The Concept of Differential Privacy
Before introducing the definition of deferential privacy, let us glance through an example.
Figure 1 The problem of personal information leakage.
As shown in Figure 1, Alice and Bob are two news reporters from two different news agencies, that both would like to report the average salary of a private company. This company has a database that contains the personal information (e.g. position, salaries, contacts, etc.) of all its employees. Since the database contains the personal information subject to privacy concerns, any direct access to the database is restricted. To obtain the access, Alice and Bob were required to demonstrate that they planned to follow the company’s protocols for handling personal data, by undergoing confidentiality training and signing data use agreements proscribing their use and disclosure of personal information obtained from the database.

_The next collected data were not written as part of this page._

PET-OMat-S (machine-learned potential) run on monoclinic PbSi7 in Cm, monoclinic (remark: without LO-TO splitting) finished: highest Γ-point phonon frequency = 493 cm^-1
r2SCAN meta-GGA run on monoclinic Ag2CdSiSe3Te in Cm, monoclinic, biaxially strained by +3% in the (100) plane, cell otherwise fixed (remark: without LO-TO splitting) finished: highest Γ-point phonon frequency = 374 cm^-1
HISS run on cubic magnesium peroxide, biaxially strained by -4.5% in the (001) plane, cell otherwise fixed (remark: without LO-TO splitting) finished: highest Γ-point phonon frequency = 1102 cm^-1
PET-OMAD-S (machine-learned potential) run on monoclinic In2SnSe4 in C2/m, monoclinic (remark: without LO-TO splitting) finished: highest Γ-point phonon frequency = 186 cm^-1
GGA-PBEsol run on tetragonal silver lanthanum molybdate in I-4, tetragonal (remark: without LO-TO splitting) finished: highest Γ-point phonon frequency = 874 cm^-1
HSE06 hybrid DFT run on kesterite silver zinc tin sulfide (remark: without LO-TO splitting) finished: highest Γ-point phonon frequency = 346 cm^-1
GAM run on tetragonal Sc2AlN3 in I4/mmm, tetragonal, under 1.5 GPa pressure (remark: without LO-TO splitting) finished: highest Γ-point phonon frequency = 691 cm^-1
r2SCAN meta-GGA run on cubic CaYCuZn in F-43m, cubic (remark: without LO-TO splitting) finished: highest Γ-point phonon frequency = 205 cm^-1
GGA-PBEsol run on anti-Ruddlesden-Popper Ca4Sb2O in I4/mmm (remark: without LO-TO splitting) finished: highest Γ-point phonon frequency = 342 cm^-1
HSE06 hybrid DFT run on orthorhombic ZrSn2 in Cmcm, orthorhombic (remark: without LO-TO splitting) finished: highest Γ-point phonon frequency = 200 cm^-1
GGA-PBEsol run on tetragonal Ca4Zn in I4/m, tetragonal (remark: without LO-TO splitting) finished: highest Γ-point phonon frequency = 175 cm^-1
PET-OMat-S (machine-learned potential) run on tetragonal HgSnN2 in I-42d, tetragonal (remark: without LO-TO splitting) finished: highest Γ-point phonon frequency = 627 cm^-1
SevenNet-0 (machine-learned potential) run on tetragonal Y3Ru2Ni in P4/mmm, tetragonal, biaxially strained by +2% in the (110) plane, cell otherwise fixed (remark: without LO-TO splitting) finished: highest Γ-point phonon frequency = 183 cm^-1
GGA-PBEsol run on monoclinic Ag5In in C2/m, monoclinic (remark: without LO-TO splitting) finished: highest Γ-point phonon frequency = 169 cm^-1
HSE12s run on orthorhombic KAuSe in Cmcm, orthorhombic (remark: without LO-TO splitting) finished: highest Γ-point phonon frequency = 232 cm^-1
GGA-PBEsol run on tetragonal ordered Sr0.5Ca0.5Te in P4/mmm, tetragonal (remark: without LO-TO splitting) finished: highest Γ-point phonon frequency = 147 cm^-1
PET-OMat-S (machine-learned potential) run on trigonal PdAuIn2 in P-3m1, trigonal (remark: without LO-TO splitting) finished: highest Γ-point phonon frequency = 167 cm^-1
HISS run on tetragonal Zn2PdNi in P4/mmm, tetragonal (remark: without LO-TO splitting) finished: highest Γ-point phonon frequency = 243 cm^-1
SevenNet-l3i5 (machine-learned potential) run on trigonal Eu2O2Se in P-3m1, trigonal, [11-20] axis strained uniaxially by -2% (remark: without LO-TO splitting) finished: highest Γ-point phonon frequency = 365 cm^-1
DFT-LDA run on rhombohedral ZrSn2Te6 in R-3, rhombohedral (remark: without LO-TO splitting) finished: highest Γ-point phonon frequency = 197 cm^-1
r2SCAN+rVV10 run on trigonal GeBi4Te7 in P-3m1, trigonal, [1-100]–[0001] shear strain: +1.5% (remark: without LO-TO splitting) finished: highest Γ-point phonon frequency = 152 cm^-1
GGA-PBEsol run on orthorhombic lanthanum niobate in Cmc2_1, orthorhombic (remark: without LO-TO splitting) finished: highest Γ-point phonon frequency = 791 cm^-1; vs experiment: LaNbO4 (monoclinic fergusonite, C2/c): highest zone-centre phonon 803.4 cm⁻¹ (powder, 300 K, Raman spectroscopy)
r2SCAN meta-GGA run on rhombohedral NbTa2C2 in R-3m, rhombohedral, same cell size and shape as NbV2C2 (remark: without LO-TO splitting) finished: highest Γ-point phonon frequency = 767 cm^-1
GGA-PBEsol run on orthorhombic LiTlInNbTe4 in I222, orthorhombic (remark: without LO-TO splitting) finished: highest Γ-point phonon frequency = 294 cm^-1
GGA-PBEsol run on tetragonal TiCuAl6 in P4/mmm, tetragonal (remark: without LO-TO splitting) finished: highest Γ-point phonon frequency = 339 cm^-1
r2SCAN meta-GGA run on trigonal ordered Hg0.75Zn0.25S0.75Se0.25 in P3m1, trigonal (remark: without LO-TO splitting) finished: highest Γ-point phonon frequency = 317 cm^-1
GGA-PBEsol run on trigonal Ga7AlN5As3 in P3m1, trigonal, -1.5% biaxial strain parallel to (0001) (remark: without LO-TO splitting) finished: highest Γ-point phonon frequency = 607 cm^-1
GGA-PBEsol run on monoclinic Ag3Tl2BiO6 in C2/m, monoclinic, +0.8% biaxial strain parallel to (100) (remark: without LO-TO splitting) finished: highest Γ-point phonon frequency = 525 cm^-1
HSE12s run on orthorhombic Ti2TaAl5 in Pmmm, orthorhombic (remark: without LO-TO splitting) finished: highest Γ-point phonon frequency = 361 cm^-1
GGA-PBEsol run on tetragonal Sc3RuAg2 in P4/mmm, tetragonal (remark: without LO-TO splitting) finished: highest Γ-point phonon frequency = 292 cm^-1
GGA-PBEsol run on La6Cu3Ni in Amm2, +1% uniaxial strain along [010], other dimensions held (remark: without LO-TO splitting) finished: highest Γ-point phonon frequency = 126 cm^-1
r2SCAN meta-GGA run on trigonal B3As2Sb in P3m1, trigonal, -2.25% biaxial strain parallel to (10-10) (remark: without LO-TO splitting) finished: highest Γ-point phonon frequency = 739 cm^-1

To accommodate the requests from Alice and Bob to report salary statistics of the company on their articles, the company agrees to grant the access to query certain aggregated statistics from the company’s database, including the total number of employees and the average salaries; but not having the permission to access any of the personal information such as Name or Age.
Now let us consider the following scenario. In January 2020, Alice writes an article according to the information obtained from that database, reporting that the private company has 100 employees, and the average salaries is $55,000. Meantime, in February 2020, Bob also writes another article according to the information obtained from that database in the same way, reporting that the private company has 101 employees, and the average salaries is $56,000. The only difference is Alice accessed the database in January whereas Bob accessed it in the February.
Eve is another news reporter working at the third news agency. After reading both articles from Alice and Bob, Eve concludes that between January and February, one new employee has joined that company, and his/her salary is $156,000 (i.e. $56,000 X 101 – $55,000 X 100). Eve then interviews certain employees in that company incognito, and someone told Eve that Mallory joins the company during that time period. Eve then writes another article reporting that Mallory joins the private company and earns $156,000 a year, which is much higher than the average salary of that company.
Now at this point, Mallory’s private information (i.e. salary) has been compromised. Thus, Mallory lodged a complaint with the relevant authorities and planning to sue the company and the reporters. However, on the contrary both Alice and Bob did nothing against the policies, where they just reported the aggregated information which does not contain any personal records.
This story shows a typical privacy leakage scenario, where even though the study, analysis or computation only release the aggregated/statistical information of a database or a dataset, it could lead to certain meaningful but sensitive conclusions about the individuals. So, how can we take care of these kind of issues in a straight but rigorous way? Here comes the differential privacy.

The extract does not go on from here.